Published online by Cambridge University Press: 28 September 2011
INTRODUCTION
Slaves are as conspicuous in the culture of the classical Greeks as they were important in their society. The action of the Iliad begins with a quarrel over a captive slave woman. In the Odyssey, Odysseus must re-establish his relationship with his slaves as well as with his wife to complete his homecoming. Philosophers and tragedians explored the relationship of luck and character using enslavement as a paradigm of catastrophe. The ‘clever slave’ in New Comedy took over important and subversive aspects of the comic hero of Old Comedy. Only in the genre of history with its increasingly narrow focus on politics and war were slaves largely absent. But even Greek historiography – and political discourse in general – though mainly devoid of actual slaves, cannot be understood without reference to the central concepts of political freedom or slavery. And politics was not the only place: Greeks used the metaphor of slavery in an astonishingly wide variety of contexts.

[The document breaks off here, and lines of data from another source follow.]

Computed values

PBEsol gives WC-type NbN in P-6m2 a density of states within about 0.4 eV of the Fermi level of 0.130 states/eV per atom.

LDA predicts that a (10-10) film of TaNbN2 (about 10 Å thick, with P for the outermost N) has a work function of 5.2 eV.

GW (G0W0@PBE) predicts that B6P4SbAs in C222, orthorhombic has a calculated band gap of 1.4 eV.

HSE06@PBE gives InGaAlAs3 in P3m1, trigonal a calculated smallest direct gap of 0.899 eV.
Computed values

Crystal; Symmetry; Case; Theory; Remark; Substitution energy [eV]
calcium titanium antimonide (CaTiSb2); R-3m; Ga_Ti, sublattice concentration 1/7; HSE06; -; 2.05
hafnium niobium antimonide (Hf2NbSb); P4/mmm; Zr_Nb, sublattice concentration 1/8; PBEsol; -; -0.06
Cu3AsSe4; I-42m; Be substituting for Cu (site 1 of 2), 1 in 12; PBEsol; -; -0.70
silver mercury aluminum selenide (AgHg2AlSe4); I-42m; In_Hg, sublattice concentration 1/8; PBEsol; -; -0.16
Hg4ZnSeTe4; I-4; Al_Hg, sublattice concentration 1/12; r²SCAN; -; -0.34
KLi2As; R-3m; S substituting for As, 1 in 16; PET-OMat-S (machine-learned potential); -; -0.98
Hf8C4N3; C2/m; Nb_Hf (next to 4 C and 1 N), sublattice concentration 1/16; r²SCAN; -; 0.71
delta′-Ti2N; I41/amd; La_Ti, sublattice concentration 1/20; r²SCAN; doubtful; 3.45
alpha-Sn; Fd-3m; Pb substituting for Sn, 1 in 32; PBEsol; -; 0.41
ScCoBN; P4/nmm; Bi_Sc, sublattice concentration 1/8; LDA; doubtful: it includes the strain energy of another functional's geometry; 7.08
fct CoPt; -; Lu_Pt, sublattice concentration 1/16; HSE06; -; -0.22
GeS2; P42/nmc; Se substituting for S, 1 in 16; PET-OMAD-S+D3(BJ) (machine-learned potential); -; 0.43
GeSb2Se2Te2; Cm; Bi_Te (next to 3 Ge and 3 Sb), sublattice concentration 1/12; r²SCAN; doubtful: it includes the strain energy of another functional's geometry; 0.69
titanium iridium boride (Ti2Ir6B); P4/mmm; Pd_Ir (13-fold site), sublattice concentration 1/24; r²SCAN+rVV10; doubtful: it includes the strain energy of another functional's geometry; 0.44
4H-ZnS; -; Ge_S (site 1 of 2), sublattice concentration 1/16; PET-OMat-S (machine-learned potential); -; 3.87
cobalt copper sulfide (Co3CuS8); R-3; Te_S (next to 3 Co and 1 S), sublattice concentration 1/16; r²SCAN; -; 0.88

This mass of evidence is, however, obviously one-sided. The surviving literature of classical Greece was almost all written by slave masters and for its free, male citizens. Slaves – like women – are represented, especially in epic and drama, but they do not represent themselves. Even if we confine ourselves to the views and attitudes of the free and of masters, the burning questions modern interlocutors would ask do not find ready answers: how did they justify and defend slavery?